As we got older, we realized that Dad was teaching us life lessons: how to be problem solvers, how to do home projects on our own, and how to have a clue when talking to contractors and mechanics. Of course, how to hold the ladder and not get sprayed in the face with a paint sprayer was an easier lesson.

In the month since my dad has been gone, I have been thinking a lot about what he has taught me. Looking back on these experiences, I think it was so much more than just teaching us to be responsible and hard-working humans. I think my dad just liked being with us. Dad loved spending his free time coaching and watching us play soccer. He loved taking us out to eat, and yes, he loved involving us in his home projects. He wanted to spend as much time with his kids as he could.

That sums up my dad to me. He enjoyed spending time with the people he loved. He spent every vacation visiting family and friends and enjoyed the company of all he loved. I don’t think my mom and dad ever took a trip that didn’t involve visiting someone along the way.

My dad valued my mom, my brother and me, his grandkids, and all his family, including the friends he chose. He enjoyed making them laugh, sharing stories, and breaking bread. May his legacy be the love he shared and the family and friends who are better for having known him.

Obituary

Doug was born December 4, 1946, in Ithaca, New York. The 4th child of 6, he spent most of his childhood moving around the country while his dad built bowling alleys. Living in Ohio, Georgia, and Florida, and finally settling in Bloomington, California, he graduated from Colton High School. Soon after, he enlisted in the Army, becoming a military policeman stationed in Germany.
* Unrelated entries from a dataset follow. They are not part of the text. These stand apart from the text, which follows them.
Calculated properties

BaZrP$_2$ (space group P6$_3$/mmc) by r²SCAN → formation energy -1.4 eV per atom
wurtz-stannite Li$_2$CdGeO$_4$ by HSE06 → formation energy -1.8 eV per atom
Sc$_2$GeS$_4$ (space group P2$_1$/m) by r2SCAN+rVV10 → formation energy -1.6 eV per atom
NdOCl (space group P4/nmm) by r2SCAN0 → formation energy -3.5 eV per atom [experiment: formation enthalpy = -1000 kJ/mol (powder, average of published experimental values)]
MgSb$_2$Te$_2$ (space group R$\bar{3}$m) by r2SCAN+rVV10 → formation energy -0.3 eV per atom
Pd3Al (space group I4/mmm) by r²SCAN → formation energy -0.6 eV per atom
LaAg$_2$Sb$_2$ (space group Cmcm) by r2SCAN+rVV10 → formation energy -0.6 eV per atom
Cu$_9$O$_8$(O$_2$) (space group P$\bar{1}$) by r2SCAN+U+rVV10 → formation energy -0.7 eV per atom
Zn$_3$BeTe$_4$ (space group Cmcm) by r2SCAN+rVV10 → formation energy -0.4 eV per atom
LiTiTa$_3$N$_5$ (space group C2) by r²SCAN → formation energy -1.5 eV per atom
CsSc3Te4 (space group P-3m1) by r²SCAN → formation energy -1.4 eV per atom
TlLa4AlTiTa4O20 (space group P-1) by r²SCAN → formation energy -3.3 eV per atom
ordered Cd$_{0.25}$Zn$_{0.75}$Se$_{0.25}$S$_{0.75}$ (space group R3m) by HSEsol → formation energy -0.9 eV per atom
1T-TiS$_2$ (space group P$\bar{3}$m1) by r2SCAN+D4 → formation energy -1.5 eV per atom [experiment: formation enthalpy = -407.1 kJ/mol (A (low-temperature solid), 298 K)]
Y11Al23Ge2N36 (space group P1) by r2SCANh → formation energy -1.5 eV per atom
ordered In$_{0.25}$Ga$_{0.75}$Sb (space group Pmn2$_1$) by r2SCAN+rVV10 → formation energy -0.2 eV per atom
NiIrSb (space group P6$_3$/mmc) by r²SCAN → formation energy 0.1 eV per atom
LaAcN2 (space group Cm), no spin by r2SCAN+rVV10 → formation energy -1.5 eV per atom
Dy$_2$O$_2$S (space group P$\bar{3}$m1) by r²SCAN → formation energy -3.6 eV per atom [experiment: formation enthalpy = -1762 kJ/mol, or -3.653 eV/atom (powder, average of compiled experimental values)]
Ca$_3$ScAlSiS$_8$ (space group Pc) by r²SCAN → formation energy -1.9 eV per atom
PrNiBi2 (space group P4/nmm) by r²SCAN → formation energy -0.6 eV per atom
ThB$_2$O$_5$ (space group C2/c) by r2SCAN0 → formation energy -3.3 eV per atom
Zr5CN4 (space group P63/mmc) by r²SCAN → formation energy -1.7 eV per atom
In5Al7N7 (space group Cm) by r²SCAN → formation energy -1.2 eV per atom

Formula & Symmetry & System & experiment & Method & Remark & Magnetic moment per atom [μB/atom] \\
\hline
Al$_3$LiNi$_{12}$ & P4/mmm, #123 & - & - & PBE & - & 0.23 \\
Hf$_2$NbO$_8$Ti & P2, #3 & - & - & SCAN & - & 0.08 \\
Hf$_3$TiV$_8$ & R3m, #160 & - & - & PBE & - & 0.01 \\
Lu2MnGeTe5 & P3m1 & on the lattice of Sc2MnGeTe5 & - & rev-vdW-DF2 & - & 0.55 \\
bismuth nickel oxide & R3c, #161 & antiferromagnetic order between adjacent (0001) planes & - & PBE & doubtful & 0.00 \\
vanadium(III) oxyfluoride & R$\bar{3}$m, #166 & - & - & PBEsol & - & 0.67 \\
AsBiCu$_2$Mn$_2$ & P4mm, #99 & - & - & PW91 & - & 1.35 \\
Ir$_3$Mn$_4$RhSi$_4$ & Pm, #6 & uniaxial strain ∥ [010]: -2.4% & - & PBEsol & - & 1.16 \\
Ni$_2$O$_3$Pb & Cmmm, #65 & under 2 GPa pressure & - & PBEsol & - & 0.10 \\
Fe$_6$MnNi & P4/mmm, #123 & - & - & PBE & - & 2.10 \\
thortveitite-type manganese(II) pyrovanadate & - & under biaxial strain of +2% in the (100) plane & - & B3LYP & - & 0.91 \\
CoGe$_2$Mn$_2$Ni & P$\bar{6}$m2, #187 & - & - & r²SCAN & - & 1.28 \\
FeRuV$_2$ & P4/mmm, #123 & - & - & PBE & - & 0.31 \\
Tl4MnFe3O8 & C2/m & - & - & r²SCAN & - & 0.06 \\
CoMoS$_2$Se$_2$ & - & ultrathin sheet, uniaxial strain ε$_{yy}$ = -3%, y in-plane and ⊥ shortest lattice vector & - & PBE & - & 0.16 \\
Al$_2$Co$_3$Ni$_3$ & P$\bar{6}$m2, #187 & using the Ir$_3$Co$_3$Al$_2$ cell parameters & - & vdW-DF2 & - & 0.62 \\
B$_4$Fe$_3$Ni & Pmn2$_1$, #31 & +2.25% equibiaxial strain in (100), other strain components zero & - & PBEsol & - & 0.31 \\
Cl$_2$CoF$_2$Mn & Cmmm, #65 & - & - & rSCAN & - & 0.33 \\
RbK7Co2O6 & C2/m & - & - & PBE+U & - & 0.38 \\
C$_2$Si$_2$SnTi & P3m1, #156 & - & - & PBE & - & 0.05 \\
Co3PdFe2 & P3m1 & - & - & PBEsol & - & 1.76 \\
Se$_4$VW & P$\bar{6}$m2, #187 & uniaxial strain ∥ [1$\bar{1}$00]: -2.25% & - & LDA & - & 0.11 \\
vanadia & I4/mmm, #139 & using the Ta$_2$O$_5$ cell parameters & - & PBE & - & 0.00 \\
MnCr2O4 & Fd-3m & - & saturation moment per atom = 0.171 μB (spinel, net moment below Curie temperature, conical spiral structure) & HSE06 & - & 0.14 \\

DFT results

- AlB2N3 (space group No. 42), 3 GPa: r2SCAN+rVV10 distance from aluminum to the furthest atom in its first coordination sphere 1.791 Å, relative volume change -6.041 %
- ordered In0.5Al0.5N (space group No. 8), -0.75% uniaxial deformation along [010]: DFT (PBEsol) distance from aluminum to the furthest atom in its first coordination sphere 1.960 Å, mean transverse normal strain 0.207 %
Calculated properties

Compound  Symmetry  Method  Calculated band gap [eV]
TlGeTeO6  P312, #149  hybrid DFT (HSE06)  1.73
DFT results

compound  case  functional  remark  result
breakdown of Co(CH2CHCH2)(CO)2 already adsorbed on Al/Co-terminated CoAl(110) into Co(CH2CHCH2)(CO)* and CO*  -  rev-vdW-DF2  an earlier saddle may be higher  Co-O separation at the saddle point for the dissociating bond 2.96 angstrom; abs(ν_imag) at the TS, rigid slab 115 cm-1; net QTAIM charge on the adsorbate in the transition state -1.57 e; zero-point vibrational energy correction to the forward reaction barrier -0.03 eV
reaction Co(CH3C(O)CHC(CH2)O)(acac)* → Co(acac)* + CH3C(O)CHC(CH2)O* on Si-terminated CoSi2(111)  acac: acetylacetonate  rev-vdW-DF2  the barrier may be too low, as DFT didn't follow the whole path; the barrier may be far too high, as the path may not begin at the reactant's lowest pose  Co-O separation at the saddle point for the dissociating bond 2.41 angstrom; abs(ν_imag) at the TS, rigid slab 35 cm-1; net QTAIM charge on the adsorbate in the transition state -1.97 e; zero-point vibrational energy correction to the forward reaction barrier -0.02 eV
the reaction CoO(acac)* → CoO* + acac* on Co(0001)  acac: acetylacetonate  rev-vdW-DF2  the saddle has no imaginary mode on a rigid slab  Co-O separation at the saddle point for the dissociating bond 2.57 angstrom; net QTAIM charge on the adsorbate in the transition state -1.68 e; zero-point vibrational energy correction to the forward reaction barrier -0.08 eV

First-principles data

With HSE06, we obtain for TiGeSi2N4O2 [P1, triclinic] (remark: doubtful: it includes the strain energy of another functional's geometry) an enthalpy of mixing ΔH_mix from the Cc end members GeSiN2O and TiSiN2O of 9.760 meV atom⁻¹.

1. rubidium potassium palladium selenide RbKPdSe2 (Imm2): r2SCAN+rVV10 shifted to the HSE06 gap computed onset above band gap 0.72 eV, onset of direct absorption at 10 per μm 2.75 eV, direct absorption at 589 nm 0.00 per μm, efficiency of an ideal solar cell 0.5 μm thick by direct absorption 8.4 %
2. Tl2TeF (C2/m): r2SCAN+rVV10 shifted to the HSE06 gap computed onset above band gap 0.39 eV, onset of direct absorption at 10 per μm 2.01 eV, direct absorption at 589 nm 11 per μm, efficiency of an ideal solar cell 0.5 μm thick by direct absorption 19.1 %
3. CsLiMgPo2 (I-4m2): r2SCAN+rVV10 shifted to the HSE06 gap computed onset above band gap 0.08 eV, onset of direct absorption at 10 per μm 3.35 eV, direct absorption at 589 nm 0.00 per μm, efficiency of an ideal solar cell 0.5 μm thick by direct absorption 14.5 %
4. magnesium indium telluride (I-4): r2SCAN shifted to the HSE06 gap+SOC computed onset above band gap 0.08 eV, onset of direct absorption at 10 per μm 2.46 eV, direct absorption at 589 nm 2.8 per μm, efficiency of an ideal solar cell 0.5 μm thick by direct absorption 25.3 %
According to rev-vdW-DF2, GeSb2S4 (R3m) has a structural energy difference relative to the I-4m2 form of -53.52 meV atom⁻¹.
At the LDA level, FeCo<sub>2</sub>Rh (Pmm2) (remark: not the ground state; doubtful: it includes the strain energy of another functional's geometry) shows a structural energy difference relative to the I-4m2 form of 6.50 meV atom⁻¹.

Formula, Space group, System, Functional, Relative change in the (0001) interplanar spacing [%]
ordered Cd₀.₂Zn₀.₈S₀.₈Te₀.₂, R3m, +2% biaxial strain in the (0001) plane, GGA-PBE, -1.204
Li2MgMn3O8, R-3m, -2.4% biaxial strain in the (0001) plane, GGA-PBE, 1.328
ordered HfS₁.₅Se₀.₅, P3m1, +1.5% biaxial strain in the (0001) plane, PBE+D3(BJ), -0.626
3R-MoSSe, -, -1% biaxial strain in the (0001) plane, PBE+D3(BJ), 0.577
NaYAsBr, R3m, +1% biaxial strain in the (0001) plane, LDA, -0.846
ordered MoS₀.₂₅SeTe₀.₇₅, P3m1, +1% biaxial strain in the (0001) plane, PBE+D3(BJ), -0.429
ordered Sn₀.₁Si₀.₄Ge₀.₅, R3m, -2.25% biaxial strain in the (0001) plane, GGA-PBEsol, 1.159
ordered MoS₀.₅Se₁.₅, P3m1, +0.75% biaxial strain in the (0001) plane, PBE+D3(BJ), -0.299
ordered GeS₁.₇₅Se₀.₂₅, P3m1, +1% biaxial strain in the (0001) plane, PBE+D3(BJ), -1.166
HfZrTi2W8, P3m1, -1.2% biaxial strain in the (0001) plane, GGA-PBE, 1.115
NiAl2, P-3m1, +0.5% biaxial strain in the (0001) plane, r²SCAN, -0.164
Ti2Pt3Se10, P-3m1, -1.2% biaxial strain in the (0001) plane, PBE+D3(BJ), 1.471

With HSE06@PBE, we obtain for ordered Sn$_{0.5}$Si$_{0.5}$O$_2$ (space group Cmmm) a calculated E$_{gap}$ of 3.73 eV.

There he met his bride, a young teacher, Beate, known by most as Neini. Moving back to Southern California, Doug joined the Colton Police Department where he served the community for over 15 years. After a knee injury, Doug chose another service career: teaching. He taught social studies and economics before becoming a library media teacher in the Rialto Unified School District. He retired from a life of service in Coeur d’Alene, Idaho, where he became active in the Kootenai County Reagan Republicans and the Pachyderms.

Doug and Neini were married for 54 years and raised two children, Lars and Kristina. Doug’s greatest joy was being an Opa to every “kid” he ever met. He watched all six of his grandchildren grow to adulthood: Nick, Logan, Brenna, Jasmine, Stephanie, and Jeffrey and enjoyed spending any moment he could with them.

Doug went to church every Sunday, looking forward to breakfast after with Neini at Elmer’s. He loved watching old westerns, playing golf, and cheering on the Army West Point Black Knights during football season. He had an incredible sense of humor and enjoyed cracking jokes with those he loved.

He died peacefully in his sleep on February 28, 2024, at 77 years old. He will be deeply missed by all who knew him, especially to all who knew him as Opa.